By 1797 there were 600 tons of such tokens in circulation and the counterfeiters were put out of business. The coiners started making silver tokens too but a jealous Royal Mint lobbied Parliament to outlaw the competition. It succeeded in 1818, three years before it could produce new copper coins to match the high standards of the private ones, so the coin famine resumed.
More recent private currencies — from Green Shield stamps and air miles to Lewes “pounds” (designed to encourage spending in the East Sussex town) — have been less ambitious than the Birmingham tokens, whose story is told in an outstanding book Good Money. Its author, the economist George Selgin, has now turned his attention to Bitcoins, which he thinks come close to having the characteristics of an ideal currency.

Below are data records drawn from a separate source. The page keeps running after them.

Computed values

transition-state theory on PBEsol with r2SCAN+rVV10's prefactor gives a single Mo adatom on Mo(110) with Si in a quarter of its top layer (remark: not checked against measurements; the added element's arrangement is assumed) a rate constant k_hop(25 °C) per path, easiest direction of 0.0051 s⁻¹, a rate constant k_hop(100 °C) per path, easiest direction of 5.0 s⁻¹, a rate constant k_hop(250 °C) per path, easiest direction of 13000 s⁻¹ and a rate constant k_hop(400 °C) per path, easiest direction of 980000 s⁻¹.

ωB97M-V//ωB97X-D3(BJ) predicts that the gas-phase dissociation HfH(NMe2)3⁺ → Hf(NMe2)3 + H⁺ (remark: not checked against measurements) has an energy change on dissociation at 0 K of 9.68 eV.

HSE predicts that O_i point defect near the SiO₂-on-Si₃N₄ interface (amorphous SiO₂ layer, 1.9 Å away from interface 1, bonded to 2 silicon atom(s) when the charge is +2 and 2 when it is -2) (remark: one site in one model) has a net spin magnetic moment in charge state -1 of 1 μ_B, a shortest interatomic distance from the O atom to a bonded neighbour, Si, charge state -1 of 1.661 angstrom, a q_IAO(O), charge state -1 of -0.55 e and a Hirshfeld spin on the main spin-bearing atom, O, q = -1 of 0.83 μ_B.

GGA-PBEsol gives F substituting for Al in an off-center position in zirconium trialuminide (I4/mmm, No. 139) (Al on 4e sites, Al3Zr prototype (D0_23)) (remark: not checked against measurements) a formation energy relative to the most stable F site in the extreme Al-rich limit, where a native defect has zero formation energy of 2.33 eV, a formation energy relative to the most stable F site in the extreme Zr-rich limit, where a native defect has zero formation energy of 0.24 eV and a ΔE_f relative to the most stable F site (midpoint chemical potentials) of 0.67 eV.

B2GP-PLYP-D3(BJ)//ωB97X-D3(BJ) gives the IrOCl⁻ + Cl dissociation channel of electron attachment to an isolated IrOCl₂ molecule (remark: not checked against measurements; a ground state's spin is unsure; spin-contaminated) a reaction threshold energy from thermochemistry at 0 K of 0.47 eV.

HSE gives a Cr_Si center in beta-silicon nitride (lowest-energy configuration for each charge state) (remark: the supercell may bias an open shell's anisotropy; not checked against measurements) a minimum eigenvalue of the elastic dipole tensor P(q = -2), electron chemical potential at the VBM (positive for a defect that expands the host) of 12.6 eV, an elastic dipole P_mid (intermediate eigenvalue, positive for outward expansion of the crystal), charge -2, E_F = VBM of 21.2 eV and a largest principal elastic dipole component, q = -2, Fermi level referenced to and set at the VBM (positive sign for lattice dilation) of 21.3 eV.

DFT-LDA gives monoclinic Hf₀.₅Zr₀.₅O₂ (P21/c) missing 1.56% of its O atoms, with the resulting vacancies uncompensated (+2% biaxial strain relative to the polar phase's (111) plane, lowest-energy orientation for this phase, one Hf₁₆Zr₁₆O₆₃ SQS cell) (remark: not checked against measurements) a shortest cell edge in the pseudocubic setting of 4.900 angstrom, a middle pseudocubic lattice parameter of 5.046 angstrom and a longest pseudocubic lattice parameter of 5.282 angstrom.

r2SCAN+rVV10 gives h-BN-like Al₀.₆₇Sc₀.₃₃N with 8.33% B substitution on the cation sublattice, layers constrained to be planar (on a wurtzite-phase (0001) template at -3% epitaxial strain, single quasirandom Al₂₈Sc₁₆B₄N₄₈ supercell) (remark: not checked against measurements) an energy relative to the wurtzite film of 313.2 meV per formula unit.

harmonic transition-state theory on RPBE//rev-vdW-DF2 gives the reaction step CoCl₂* + Al(N(CH₃)₂)2* → CoCl* + Al(N(CH₃)₂)2Cl* on CoAl(110) with both Al and Co in the terminating layer (remark: a lower minimum lies just before the saddle) a 200 °C forward rate constant per site at unit coverages, log10(k/s⁻¹) of 8.6, a 300 °C forward rate constant per site at unit coverages, log10(k/s⁻¹) of 9.4 and a 400 °C forward rate constant per site at unit coverages, log10(k/s⁻¹) of 9.9.

PBEsol with a finer k-mesh on r2SCAN+rVV10 geometries predicts that a shorted SrRuO₃(001)/BaTiO₃(001)/SrRuO₃(001) MFM stack (tetragonal P4mm ferroelectric, SrO electrode termination) (single-domain TiO₂-terminated slab at -1% biaxial misfit strain, 17 cation layers thick, cubic perovskite SrRuO₃ constrained to the slab's in-plane lattice, abrupt contacts) (remark: the same calculation in r2SCAN+rVV10 missed its lab check; sensitive to spin; a band edge is near the Fermi level in r2SCAN+rVV10, so carriers may spill into the film; includes any change in the interface's bonding) has a switching-induced shift of the electron injection barrier (P away from minus toward the electrode) of 0.89 eV.

rev-vdW-DF2 gives the loss of one H atom from adsorbed CH₂OH to the Pt(111) surface, leaving CHOH* and H* (remark: this method missed its lab check) an E_TS − E_IS, with the adsorbed reactant as initial state of 0.54 eV.

ωB97X-D3(BJ) predicts that gaseous ZrCl2 (name: zirconium dichloride) has an E_ZPE of 0.051 eV.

Formula	Space group	Case	expt.	Method	Remark	Result
tetragonal Zr₄NiGa	P4/mcc	(101) surface plane, 8.2 Å film	-	LDA	doubtful: it includes the strain energy of another functional's geometry	surface energy γ 1.92 J/m^2
Pt3Al	P4/mbm	Ag substituting for Al, 1 in 8	-	PBEsol	-	density of states N(E) averaged over approximately E_F ± 0.4 eV 0.635 states/eV per atom
InRhO₃ perovskite	-	(001) surface plane, 7.9 Å film	-	r2SCAN	-	surface energy γ 1.73 J/m^2
Ir4Al	I4/m	(100) surface, 9.0 Å film	-	r²SCAN+SOC	-	density of states N(E) averaged over approximately E_F ± 0.2 eV 0.836 states/eV per atom
tetragonal Ir₂Pt	I4/mmm	(100) surface plane, 8.2 Å film	-	optB88-vdW	-	work function φ 5.45 eV
hexagonal HfNbCS	P-6m2	-	-	PBEsol	-	enthalpy of formation -1.20 eV per atom
rhombohedral Pt₂PdSi₄	R-3m	-	-	r2SCAN	-	density of states N(E) averaged over approximately E_F ± 0.2 eV 0.303 states/eV per atom
monoclinic Ga₂TeS₄	C2/m	-	-	r²SCAN+D3(BJ)	doubtful	reciprocal of the direction-averaged inverse hole effective mass 0.641 m₀
tetragonal SrSeO₄	I4₁/a	(001) surface plane, 12.1 Å film	-	rSCAN	doubtful: it includes the strain energy of another functional's geometry	surface energy γ 0.48 J/m^2
InGa3Se4	Pmm2	P substituting for Se (site 2 of 4), 1 in 16	-	HSE12	-	theoretical widest band gap in the vicinity of the Fermi level 1.130 eV; theoretical energy gap between occupied and unoccupied states 0.051 eV; largest atomic spin magnetic moment 0.235 Bohr magnetons
PdAgTl2Cl6	Fm-3m	neutral Tl vacancy, 40-atom cell	-	HSE06	doubtful: the run may have ended in a false, metastable or unconverged electronic or spin state	density of states N(E) averaged over approximately E_F ± 0.4 eV 0.217 states/eV per atom
monoclinic La₅YAs₆	C2/m	-	-	PBEsol	-	density of states N(E) averaged over approximately E_F ± 0.4 eV 0.177 states/eV per atom
beta-Li3TaO4	C2/c	-	smallest direct gap 4.85 eV (diffuse reflectance)	LDA	-	theoretical widest band gap in the vicinity of the Fermi level 4.572 eV; theoretical energy gap between occupied and unoccupied states 4.572 eV
Hf2Te3	P21/m	(100) surface, 13.9 Å film	-	SG4	doubtful: it includes the strain energy of another functional's geometry	surface energy γ 0.68 J/m^2
orthorhombic WSnS₃Se	Imm2	(110) surface plane, 10.2 Å film	-	MACE-MPA-0 (machine-learned potential)	-	surface energy γ 0.25 J/m^2
Sb₃AsS₆	-	neutral arsenic antisite on the antimony site (3-fold site) in a sheet, 40-atom cell	-	HSE06	doubtful	E_vac − E_CBM 4.30 eV
Pd3Sn	I4/mmm	(100) surface, 8.1 Å film	-	SevenNet-l3i5 (machine-learned potential)	-	surface energy γ 1.17 J/m^2
orthorhombic Pt₆NiZn₂	Fmmm	neutral platinum vacancy (next to 1 Ni, 8 Pt and 3 Zn), 27-atom cell, from the pure elements	-	HSE06	doubtful: it includes the strain energy of another functional's geometry	formation enthalpy 1.52 eV
Ni3AuZn2	P4/mmm	(110) surface, 4.0 Å film	-	PET-OMat-S (machine-learned potential)	-	surface energy γ 1.27 J/m^2
orthorhombic NbTe₃	Cmcm	sheet, 1 layer	-	LDA	-	work function φ 5.08 eV
γ-K₂CO₃	-	neutral carbon vacancy, 24-atom cell, from the pure elements	-	MACE-MPA-0 (machine-learned potential)	doubtful: it relaxed to a cell whose proportions differ from the given one's by over 8%	formation enthalpy 6.80 eV
tetragonal Sr₂PtZn₃Ga₄	P-4m2	neutral gallium vacancy (site 3 of 3), 30-atom cell	-	r2SCAN	-	density of states N(E) averaged over approximately E_F ± 0.4 eV 0.406 states/eV per atom
TiTaSn	I4/mmm	(001) surface, 21.9 Å film	-	r²SCAN+SOC	-	density of states N(E) averaged over approximately E_F ± 0.2 eV 0.536 states/eV per atom
monoclinic WMoO₄	C2/m	indium substituting for molybdenum, 1 in 6	-	HSE06	doubtful: the cell isn't fully relaxed	density of states N(E) averaged over approximately E_F ± 0.4 eV 0.159 states/eV per atom
monoclinic Zr₂PdGe₂	C2/m	neutral germanium vacancy (next to 1 Ge, 3 Pd and 5 Zr), 30-atom cell	-	SG4	-	density of states N(E) averaged over approximately E_F ± 0.4 eV 0.534 states/eV per atom
orthorhombic UMnO₄	Imma	-	-	M05-2X	doubtful	theoretical widest band gap in the vicinity of the Fermi level 4.983 eV
tetragonal Ir₄InSe₈	I-4m2	neutral native indium interstitial, 26-atom cell, from the pure elements	-	r²SCAN-L	doubtful: it includes the strain energy of another functional's geometry	formation enthalpy -0.28 eV
Co2ZrSi2	I4/mmm	Bi substituting for Zr, 1 in 5	-	r2SCAN	-	substitution energy 5.07 eV
HfTiN	C2/m	(001) surface, 9.7 Å film	-	r2SCAN	-	mean nearest-neighbour (NN) spacing 2.119 Å; slab thickness d between the centres of the outermost atoms 7.478 Å; shortest nearest-neighbor distance 2.050 Å
MgZnO2	P-421m	-	Mg0.5Zn0.5O (alloy): band gap 4.5 eV (film)	B3LYP	-	theoretical widest band gap in the vicinity of the Fermi level 3.999 eV; theoretical energy gap between occupied and unoccupied states 3.999 eV
orthorhombic KSr₂RuO₅	Immm	(010) surface plane, 12.2 Å film	-	SevenNet-l3i5 (machine-learned potential)	not the ground state	surface energy γ 0.84 J/m^2
tetragonal MgLaZnIn₂	I-4m2	neutral zinc vacancy, 25-atom cell, from the pure elements	-	PBEsol	-	formation enthalpy 1.34 eV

Bitcoins are virtual money created by a piece of computer software designed to grind away inexorably producing them at a decelerating rate — it halves every four years — until almost 21 million are in circulation, by which time the rate of production will be extremely slow. About 11 million have currently been “mined”. Private software writers can improve their “mining” rate (by solving maths problems of increasing difficulty), but only at the expense of competitors; they cannot increase the supply.
Thus, Bitcoins resemble “commodity money”, like gold or cowrie shells, which rely on scarcity and indestructibility to be a good store of value. Real commodity money is vulnerable to inflation if there is suddenly a new discovery of gold — or deflation if there is suddenly a demand to use the commodity differently. In theory “fiat money”, such as we use today, avoids these problems — but governments have always removed the check on supply by printing money at whim to reduce debts.

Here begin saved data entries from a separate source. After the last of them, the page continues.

DFT results

r2SCAN+rVV10 run on Pd8Ge (space group I4/mmm) finished: V/N = 15 A^3/atom
r2SCAN+rVV10 run on CaMg2P2 (space group P-3m1) finished: density = 2.35 g/cm³, energy relative to the most stable decomposition products = -114 meV per atom, energy of cohesion = 3.74 eV atom⁻¹
hybrid DFT (HSE06) run on Li2ZnF4 (space group C2/m) finished: calculated minimum direct band gap = 7.68 eV
r2SCAN+U+rVV10 run on ZnMnCl4 (space group R-3m) finished: net magnetic moment μ = 0.0 μ_B/atom
Meep, on r2SCAN run on MnFe5 (space group Amm2) finished: dense L/S contrast of the mask = 94.5 %, reticle-induced offset in best focus between two pitches = 13.4 nm
hybrid DFT (HSE06) run on Ni2V4O9 (space group Cc) finished: calculated minimum direct band gap = 1.20 eV
r2SCAN+rVV10 run on SmCo2B2 (space group I4/mmm) finished: bulk modulus K = 158 GPa
r2SCAN, for one domain at 0 K run on CuZn2AlS4 (space group I-42m) finished: magnitude of d33 along [001] = 0.0 pC/N
an optimally tuned hybrid with spin-orbit coupling run on Bi2TiO5 (space group Cmc2_1) finished: calculated band gap = 4.0 eV
DFT (r2SCAN) run on Ga2Si2O7 (space group C2/c), temperature: 300, grain: 50 finished: directionally averaged lattice thermal conductivity κl at 300 K for a monoisotopic composition (Peierls–Boltzmann equation, r2SCAN) = 12.87 W/(m·K), 4ph scattering rate Γ_4ph normalised by the total rate for heat-carrying modes at 300 K (BTE with r2SCAN force constants) = 7.3 %, phonon MFP at 50% of cumulative κL at 300 K from the Boltzmann transport equation with r2SCAN = 113.0 nm, proportion of κ_lat remaining with grain-boundary scattering in 50 nm grains at 300 K (r²SCAN meta-GGA) = 39 %
DFT (r2SCAN) run on Ti2P (space group P-62m) finished: net magnetic moment μ = 0.0 μ_B/atom
DFT (r2SCAN) run on Hf2ZrGe2 (space group P4/mbm), (210) surface finished: specific surface energy = 2.1 J m⁻²
r2SCAN with the coupling to phonons run on Nb7Rh (space group R-3m) finished: γ (r2SCAN, with SOC correction if any) = 19.84 mJ/(mol K²)
r2SCAN with independent particles and G0W0's gap, at 193 nm run on Lu3Al5O12 (LuAG) (space group Ia-3d), gap: G0W0, wavelength: 193, thickness: 500 finished: refractive index n at 193 nm (below the direct band gap) = 1.92, birefringence Δn at 193 nm for a photon energy below the direct gap = 0.000
DFT (r2SCAN) run on YMg2In3 (space group Cmmm), (100) surface finished: specific surface energy = 0.8 J m⁻²
strained cells' stresses (r2SCAN+rVV10) run on AgMg2GaSe4 (space group I-42m) finished: AMSET input longitudinal modulus = 78 GPa
a fit to the RPA's screening (on r2SCAN's bands) run on LiSrAs (space group Pnma) finished: inverse screening length = 1.17 Å⁻¹
DFT (r2SCAN) run on Y2PS (space group R-3m) finished: enthalpy of formation = -2.2 eV atom⁻¹
Boltzmann equation in r2SCAN+U run on FeAs2O6 (space group P-31m) finished: relative contribution of phonon coherences to the lattice thermal conductivity at 300 K (BTE, r2SCAN+U) = 1.43 %, r2SCAN+U BTE mode-averaged phonon linewidth normalized by frequency at 300 K = 0.94 %
DFT (r2SCAN) run on La6ZnSi2 (space group Ama2) finished: V/N = 29 A^3/atom
an optimally tuned hybrid (PBE-based) run on CsSrP (space group P4/nmm) finished: tuned short-range exact-exchange mixing parameter = 24.7 %, quadratic spread of the Wannier function used to tune the functional = 4.36 Å²
DFT (r2SCAN) run on BaLa2O4 (space group Pnma) finished: κph,a (300 K, r2SCAN BTE) = 1.50 W/(m·K), lattice thermal cond. κ_latt ∥ b (T = 300 K, r2SCAN, Boltzmann eq.) = 2.73 W/(m·K), c-axis lattice thermal conductivity at 300 K from the Boltzmann transport equation with r2SCAN = 1.34 W/(m·K), phonon MFP at 50% of cumulative κL at 300 K from the Boltzmann transport equation with r2SCAN = 12.5 nm, directionally averaged lattice thermal conductivity κl at 300 K for a monoisotopic composition (Peierls–Boltzmann equation, r2SCAN) = 1.86 W/(m·K), 4ph scattering rate Γ_4ph normalised by the total rate for heat-carrying modes at 300 K (BTE with r2SCAN force constants) = 17.5 %
hybrid DFT (HSE06) run on Rb2GeSe3 (space group C2/m) finished: calculated band gap = 2.5 eV
DFT (r2SCAN) run on Fe4Zn (space group R-3m), (0001) surface finished: specific surface energy = 2.2 J m⁻²
G₀W₀@r2SCAN (with r2SCAN's spin-orbit coupling added) run on ordered Ga0.25Al0.75N (space group Pmn2_1) finished: calculated Eg^dir (G0W0+SOC) = 5.59 eV, calculated G0W0+SOC direct–fundamental gap difference = 0.00 eV
DFT (r2SCAN) run on orthorhombic praseodymium scandate, (140) surface finished: specific surface energy = 1.5 J m⁻²
the bands' velocities (r2SCAN, with PBEsol's spin-orbit correction) run on TaRhGa (space group Pnma), spin-orbit: if heavy finished: Drude plasma energy at the r2SCAN level, with any correction for the spin-orbit interaction = 2.91 eV
DFT (r2SCAN) run on Pt5B2 (space group C2/c), (311) surface finished: specific surface energy = 1.5 J m⁻²
DFT (r2SCAN) run on In6TeO12 (space group R-3) finished: density = 7.16 g/cm³, energy relative to the most stable decomposition products = 4 meV per atom, energy of cohesion = 4.39 eV atom⁻¹
DFT-PBEsol run on Al5Se8 (space group F-43m) finished: V/N = 21 A^3/atom
DFT (r2SCAN) run on MgInF5 (space group C2/c), (010) surface finished: ionization energy = 9.1 eV
DFT (r2SCAN) run on CuHgS2 (space group I-42d) finished: calculated band gap = 0.0 eV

There might be a way to cross fiat with commodity money and capture the benefits of both. Selgin calls this “synthetic commodity” money. Unlike fiat money it would have absolute scarcity; unlike commodity money it would have no non-monetary use. For example, a government could print paper money and then ostentatiously destroy the lithograph plates to show that it would never print any more.
In effect, this happened to the Swiss Iraqi dinar in the 1990s. Saddam’s regime used high-quality money engraved in Switzerland and printed in Britain. But during the first Gulf war in 1990 the supply dried up because of sanctions. Saddam began to print dinars at home, but these were easily faked, so they fell in value. The Swiss dinars remained in circulation for many years (though growing tatty) and held their value against the dollar.
Metaphorically, Bitcoin’s creators have destroyed the plates by making it impossible for anybody to change the programmed supply. So far that part of the experiment is succeeding, but Bitcoins are not yet ready for prime time. A friend who acquired some is sitting on a handsome profit, but finds the only thing he can exchange them for in his nearest city is chocolate.
Selgin points out that to get an exchange network going from scratch is hard enough when a new currency is fully compatible with established money, as in Birmingham; or when it consists of a commodity with other uses. But to do so using something with no non-monetary uses, so no one ought to want it at all except as a means of trade, should be almost impossible.
This only makes Bitcoin’s modest foothold even more impressive. An appetite for new kinds of money is there. The use of mobile phone credits as a currency in Africa, pioneered by M-pesa, is another example, and has had as jealous a reaction from central banks as Birmingham’s private coins did from the Royal Mint.
Remember the lesson of the Anglesey druids: private entrepreneurs designed far better coins far more cheaply than sclerotic bureaucracies. Entrepreneurial innovation among Bitcoin’s imitators may yet solve the unsolved money problem — how to provide a ready medium of exchange that is also a trustworthy store of value.